Monday 20 December 2010

Captain Beefheart At The 'Unity Hall', Wakefield




THE CONTAGIOUS
CORRUPTIONS
OF
DON VAN VLIET
(CAPTAIN BEEFHEART AT
‘UNITY HALL’, WAKEFIELD)
Event Inputs: 16th November 1980

The Captain drinks Perrier water
during savage copulations of the moon
inspires horizontal illogics that slither
feral in conceptual proliferation.
He farts in ‘B’ to the sound of
falling piano’s, fractured public image of
spasmic-vomiting honks, and howling wolf
lunar-light fucks, vowels furtive,
slinking razor-cuts fearing immolation
of blood, until teeth ache with amplification pulse,
and Pentax-lenses claw detail-precision cuts,
slicing noise into neat permanences.
Such rationalisation is obscene.
Moondog bassman hair bubbles in
cartoon thoughts of huge exclamation marks,
a maze of Assyrian equations, a tangle
of limbs in dark sequential frames,
a jugular discord sucking in the circular
terror of drowning in exhalations
of Perrier moisture.

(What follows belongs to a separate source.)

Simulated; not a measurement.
{"formula": "YSiO2N", "space_group": "C2/c", "property": "point defect", "of": {"defect": "Eu on Y's site", "site": ["Y", "4a", 0, 0, 0]}, "method": {"name": "HSE06 supercell at one k-point, with the atoms held where r²SCAN left them after a search in PBEsol, and corrected for its size", "program": "VASP 6.6.1, with our DFT code for the band gap and the permittivities, and pydefect 0.10.1 for the correction", "known_error": "Levels of a 4f shell weren't checked against measurement, but in r²SCAN Eu's lay 1.1 and 2.9 eV nearer the valence band, in two crystals, than an empirical model of spectra puts them."}, "notes": ["Each charge's spin was set by Hund's rule. An electron that might trap itself beside it wasn't sought.", "The remaining notes are on the crystal's structure and ground state.", "The gap in r²SCAN is typically 20 to 30% too narrow, by our tests."], "caution": "Some of these results are doubtful; see the notes after them.", "values": {"stable_charges": null, "transition_levels": null}, "structure": {"cell": {"a": 7.03, "b": 12.197, "c": 18.19, "beta": 90.86}, "sites": [["Y", "4a", 0, 0, 0], ["Y", "4e", 0, 0.0084, 0.25], ["Y", "4e", 0, 0.3186, 0.25], ["Y", "4e", 0, 0.6551, 0.25], ["Y", "8f", 0.0196, 0.3344, 0.5006], ["Si", "8f", 0.0798, 0.1722, 0.6288], ["Si", "8f", 0.205, 0.2106, 0.1211], ["Si", "8f", 0.2161, 0.4562, 0.125], ["O", "8f", 0.1383, 0.1535, 0.1982], ["O", "8f", 0.1435, 0.1555, 0.042], ["O", "8f", 0.1641, 0.4841, 0.7028], ["O", "8f", 0.1663, 0.483, 0.5465], ["O", "8f", 0.1942, 0.1769, 0.708], ["O", "8f", 0.1966, 0.175, 0.5516], ["N", "8f", 0.0421, 0.0524, 0.8732], ["N", "8f", 0.0538, 0.2888, 0.8746], ["N", "8f", 0.0966, 0.3355, 0.123]], "relaxed_in": "r²SCAN", "starting_structure": "a measured one from the Crystallography Open Database"}, "ground_state": {"method": "r²SCAN", "program": "our DFT code", "energy_above_hull_meV_per_atom": 0, "magnetic_order": "none"}, "notes_on_the_results": {"notes": ["By its imaginary polar vibration the perfect crystal would distort at 0 K, and these numbers are for the undistorted form.", "Charges from +2 to −2 were calculated, in a supercell of 180 atoms whose images lie 12.2 Å apart. There, at one mean-value k-point, away from Γ, VASP relaxed 19 defect structures with PBEsol, and then, with r²SCAN, the best at each charge that the defect held. A relaxation stops, often at its first step in the second functional, once it is predicted to gain under 4 meV more in the first or 8 meV in the second, and that gain is counted. One that runs out of steps may have up to 50 meV left. The size correction (after Kumagai and Oba) uses a static permittivity taken as 11 to 32 by axis. In our DFT code's perturbation theory with r²SCAN a polar vibration is imaginary, at 31i cm⁻¹, so the crystal has no static permittivity of its own, and that vibration is taken as real and very soft. Of three sites it is on the one that is lowest at a charge of 0, by 0.13 and 0.17 eV in PBEsol. Its other charges were started only there, and on another site its levels may differ. Of the five sites that Y has, only three were calculated.", "VASP then ran HSE06 on three of the defect's structures and on the perfect cell, with the atoms held. Those are the states that were stable in r²SCAN or might become so, with any other spin that lay lowest in PBEsol but that neither of the two could hold, and the hybrid hasn't tested any other charge. The valence-band top is the perfect cell's highest level, moved by r²SCAN's step from its k-point to the true top, and the gap of 5.8 eV is HSE06's by our DFT code.", "Its levels in HSE06 aren't settled, since not every run finished soundly.", "Counting from the valence-band top, the study from r²SCAN's energies, in the same gap, has (+1/0) at 0.76 eV; (0/−1) at 3.36 eV.", "These further numbers aren't settled. HSE06 has only a state at a charge of 0, and so no level."]}, "run_times": {"this_property": ["Our DFT code, r²SCAN single point (60 atoms, 12 k-points): 6 s on 16 vCPUs (AMD EPYC).", "Our DFT code, HSE06 single point with band energies (60 atoms, 9 k-points, bands at 4 k-points): 9.0 min on 16 vCPUs (AMD EPYC).", "Our DFT code, r²SCAN single point with band energies (60 atoms, 30 k-points, bands at 4 k-points): 13 s on 16 vCPUs (AMD EPYC).", "Our DFT code, r²SCAN DFPT Γ-point phonons, permittivity and Born charges with their ground state (60 atoms, 12 k-points, further k-points of its own for the field's response): 3.6 min on 16 vCPUs (AMD EPYC).", "pydefect, finite-size charge corrections, 16 runs: 2 to 4 s each on 4 vCPUs, summing to 47 s.", "Its runs, timed or not, include those on the perfect crystal, and the semilocal search for the defect's structures."]}}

Spurt by spurt.
The Captain hurtles at impact,
comes through splintered
but idiot-dribbling wise…


Don Van Vliet (15th January 1941 – 17 December 2010) doesn’t much like Punk. At least, not this night he doesn’t. Throughout the performance he snipes barbed scorn at what was then-happening in music. Which is disappointing, in a way. You’d imagine he’d recognise a certain congruence of strategy between what he was doing, and at least the provocative mischief that lay at the roots of Punk. Particularly as ‘Doc At The Radar Station’ – the album he was promoting, is his most raw and abrasive in a while, with stunning onstage attacks of “Run Paint Run Run”, “A Carrot Is As Close As A Rabbit Gets To A Diamond” and “Making Love To A Vampire With A Monkey On My Knee”. But ‘hippie music’ was suddenly uncool, and the tour was poorly attended as a result, which is probably more what his vile bile is about. The guitarist mentioned is long-term Magic Bander Jeff Moris Tepper. Beefheart wears voluminous white pants with immense baggy pockets crammed lumpily with mysterious artefacts. From the depths of his pockets he produces felt-tips, and sketches surreal cartoons which he passes out to people in the audience… unfortunately, I’m not swift enough to snatch one. Damn! It would’ve made legendary cover-art for my ‘zine…!

Published in:
‘STOMP’ (UK – January 1984)
‘MINOTAUR No.21’ (USA – July 1990)

2 comments:

Andy L. said...

Rememebr struggling to get there from Hull where I was a student. Cancelled trains, replacement bus services, and didn't really have much of an idea where Wakefield was. He took offence at something (people shouting for Zoot Horn Rollo?) and disappeared for a while. Then came back with a banana - "I eat bananas but I ain't no ape". A great night, great man. Is there a bootleg of this anywhere? Andy L.

Anonymous said...

I was there! I remember him saying your are all "itty bitty test tubes in a centrifuge" - yes he got pissed at one point. I was wearing a firefighters heat helmet a bit like a space suit helmet we found it in an army surplus store in Leeds. Best gig of my life!!!